LaBrecque studied behavioral science with a focus in early childhood development at National Louis University in Chicago, and prior to that, studied children’s illustration at The School of the Art Institute of Chicago. He currently works as an early childhood specialist through Holistic Life Foundation, which serves Baltimore City Schools including Robert W. Coleman Elementary, and he volunteers at The Ark Preschool, the only accredited preschool in Baltimore for families experiencing homelessness. His preschool audiences often have first or secondary experiences with gun violence, abuse, racism or discrimination — experiences that are not typically discussed directly in the mainstream media for very young children.
“In the classroom, I am learning just as much, if not much more, from the children. When my puppets come out, they don’t speak at first. I ask the children how they think each puppet is feeling and then they naturally project their experiences onto the puppets, allowing a safe place to talk about anything,” LaBrecque explains. “If I listen carefully to the verbal and non-verbal communication of each child, I can get a pretty clear idea of where they are coming from and how I can best serve them.”

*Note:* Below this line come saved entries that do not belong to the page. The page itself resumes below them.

ScHf3O (Pm-3m, #221) / r2SCAN meta-GGA / net magnetization: 0.00 μ_B/atom
Ba2SnBi2 (Immm, #71) / r²SCAN+rVV10 / hyperbolic bandwidth: 0.00 eV / CIE 1976 a,b chroma: 2 / perceptual lightness L*: 75.5 / CIELAB a*: 1 / b* (yellowness/blueness): -1 / lowest of the three principal plasma energies: 1.74 eV
ordered Zr4.5Ti0.5In (Pmmm, #47) / DFT (PBEsol) / theoretical band gap: 0.00 eV
Ta2Ge (I4/mcm, #140) / r²SCAN+rVV10 / E_f: -0.35 eV/atom
Ta2Sn(110) surface (I4/mmm, #139) / r²SCAN+rVV10 / surface energy γ: 1.99 J m⁻²
tin selenohypodiphosphate (Pc, #7) / derived from AMSET without the carriers' screening of phonons (r²SCAN's bands fitted to HSE06's, with spin-orbit coupling), and from the phonons' Boltzmann equation (r²SCAN+rVV10) / maximum p-type thermoelectric figure of merit at 600 K (κL scaled from 300 K): 0.52
calcium orthogermanate (Imma, #74) / r2SCAN meta-GGA / net magnetization: 0.00 μ_B/atom
Ti3Al2O (P4132), (210) surface / r2SCAN meta-GGA / surface energy γ: 2.14 J m⁻²
TaW2C2 (R-3m, #166) / the bands' velocities (r²SCAN, with PBEsol's spin-orbit correction) / r2SCAN plasma energy including any spin-orbit correction: 5.70 eV
RhCuB (Fdd2), (010) surface / r2SCAN meta-GGA / surface energy γ: 1.92 J m⁻²
spinel cadmium aluminate(331) surface (Fd-3m, #227) / r2SCAN meta-GGA (remark: may be polar) / surface energy γ: 1.62 J m⁻²
PtTe5 (P2/m, #10) / r²SCAN+rVV10 / G: 25 GPa / Young's modulus: 62 GPa
BiSc4Te3 (P63/mmc, #194), NM calculation / r²SCAN+rVV10 / mass per unit volume: 6.22 g cm⁻³ / E_coh: 4.61 eV/atom / DOS at the Fermi level: 0.537 per eV per atom
Na2MgGeO4(110) surface (Pc, #7) / r2SCAN meta-GGA (remark: may be polar) / surface energy γ: 0.94 J m⁻²
AgGa2AsSe2 (I-4m2, #119) / r²SCAN+rVV10 / mass per unit volume: 5.57 g cm⁻³ / decomposition energy ΔEd (compound minus competing phases): 24 meV atom⁻¹ / E_coh: 3.42 eV/atom
ZrTa2C2 (Immm, #71) / r2SCAN meta-GGA / mass per unit volume: 11.36 g cm⁻³ / decomposition energy ΔEd (compound minus competing phases): 50 meV atom⁻¹ / E_coh: 8.14 eV/atom / DOS at the Fermi level: 0.29 per eV per atom
calcite-type iron borate / r²SCAN+U / E_f: -2.19 eV/atom
pyrite-type palladium diantimonide / r²SCAN+rVV10 / V/N: 22.8 A^3/atom [experiment: volume = 22.51 Å³/atom (diffraction)]
A15 V3Sb (Pm-3n) / r2SCAN meta-GGA / mass per unit volume: 7.73 g cm⁻³ / decomposition energy ΔEd (compound minus competing phases): -70 meV atom⁻¹ / E_coh: 4.42 eV/atom / DOS at the Fermi level: 0.42 per eV per atom
Sr2FeAl3O8 (P21, #4) / r²SCAN+U, with HSE06's ε∞ / static relative permittivity: 8.9
RbMn6O12 (P-1, #2) / r2SCAN meta-GGA / mass per unit volume: 4.84 g cm⁻³ / decomposition energy ΔEd (compound minus competing phases): -7 meV atom⁻¹ / E_coh: 4.94 eV/atom
Rb2VF5 (P4/mmm, #123) / r2SCAN meta-GGA / site magnetic moment (max.): 1.51 Bohr magnetons / saturation magnetization: 0.00 T / E(lowest non-FM order) − E(FM): -17 meV per magnetic atom
wurtzite-derived Zn2PN3, temperature: 300, mass of: P, mass: 50.9 / Boltzmann equation in r²SCAN, with P's mass set to 50.9 / average lattice thermal conductivity at 300 K (BTE, r2SCAN) with the atomic mass of one element changed: 30.14 W/m-K / phonon thermal conductivity κph in the highest-κ direction at 300 K, from the Boltzmann equation with r2SCAN and a modified mass for one element: 33.05 W/m-K / κ_lat along the lowest-conductivity axis (T = 300 K, BTE, r²SCAN, mass of one atomic species changed): 27.63 W/m-K / κL,max/κL,min at 300 K (r²SCAN, BTE, mass of one element modified): 1.20 / mean phonon thermal conductivity of the isotopically pure crystal at 300 K from the Boltzmann transport equation in r2SCAN, with the mass of one element altered: 31.35 W/m-K / mean relative phonon linewidth at 300 K (BTE, r2SCAN, one element's mass changed): 1.17 %
Y9In3N2 (P-3m1, #164) / r2SCAN meta-GGA / G: 44 GPa / Young's modulus: 109 GPa
langasite-type BTGS / r2SCAN meta-GGA / electronic dielectric permittivity εel (r2SCAN meta-GGA): 3.31
ordered AlAs0.5P0.5 (R3m, #160) / r2SCAN meta-GGA / V/N: 21.7 A^3/atom
ordered RuSe0.5S1.5 (R-3, #148) / r²SCAN+rVV10 / mass per unit volume: 6.73 g cm⁻³ / decomposition energy ΔEd (compound minus competing phases): 45 meV atom⁻¹ / E_coh: 4.87 eV/atom
TiGeO4 (Cmmm, #65) / Boltzmann equation in r²SCAN / wave-like tunneling fraction of the lattice thermal conductivity at 300 K from the Boltzmann transport equation with r2SCAN: 2.56 % / lattice thermal conductivity anisotropy ratio κ_max/κ_min at 300 K (BTE, r2SCAN): 2.18 / smallest principal value of the lattice thermal conductivity tensor at 300 K from the Boltzmann transport equation with r²SCAN: 12.69 W/m-K / ⟨Γ/ω⟩ (phonon BTE, r2SCAN, 300 K): 2.34 % / lattice thermal conductivity (κxx + κyy + κzz)/3 at 300 K (r2SCAN, BTE): 18.85 W/m-K / r2SCAN orientationally averaged lattice thermal conductivity κ_lat for 20 nm grains at 300 K: 8.57 W/m-K
Hf3CN2 (Immm) / the Boltzmann equation for a metal (r²SCAN, scaled by Ziman's formula, with PBEsol's spin-orbit correction) / phonon-limited resistivity at 77 K from the Ziman formula (r2SCAN, including any spin-orbit correction): 1.38 uOhm cm
tavorite-type vanadium fluorophosphate / r²SCAN+U / mass per unit volume: 3.38 g cm⁻³ / decomposition energy ΔEd (compound minus competing phases): -3 meV atom⁻¹
RbGdSe2 (R-3m) / r2SCAN meta-GGA / net magnetization: 0.00 μ_B/atom
Ga4C3(0001) surface (R-3m, #166) / r2SCAN meta-GGA / ionization potential (IP): 3.50 eV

In season two, the current season of “Tree House,” Danny Joe and his guest, Andres Gonzalez, the real life co-founder of Holistic Life Foundation, speak just after Hurricane Maria with parents and caregivers during the pre-show live broadcast. They then incorporate feedback from that conversation into the episode called “I’m Here to Help.”
“The benefit of our modern screens, if they are used responsibly, is the potential to offer a real relationship between human beings,” LaBrecque says.
David Newell, who played Mr. McFeely on “Mister Rogers’ Neighborhood,” appeared as a guest on “Tree House” and became a fan of the format.
“What I like about ‘Danny Joe’s Tree House’ is that children can interact with a live person,” Newell says. “Danny is a big kid at heart and I think that is very helpful. In today’s world where everything is virtual and robotic, here’s a person giving original thoughts and ideas.”
“Danny Joe’s Tree House” is independently produced and, to date, receives no outside funding. LaBrecque feels very strongly that media should not market to children directly or indirectly. . Still, he hopes to secure funding, without compromising his values, to create a daily version of the show.
“My goal isn’t to sell a product. I’m not a brand. I’m a human being. I don’t think of ‘Tree House’ as a show, but more so a safe place online to visit and work through complex thoughts, ideas and feelings,” LaBrecque says. “I’m attempting to earn the trust of the families I strive to serve and I know that that will only happen with time and consistency.”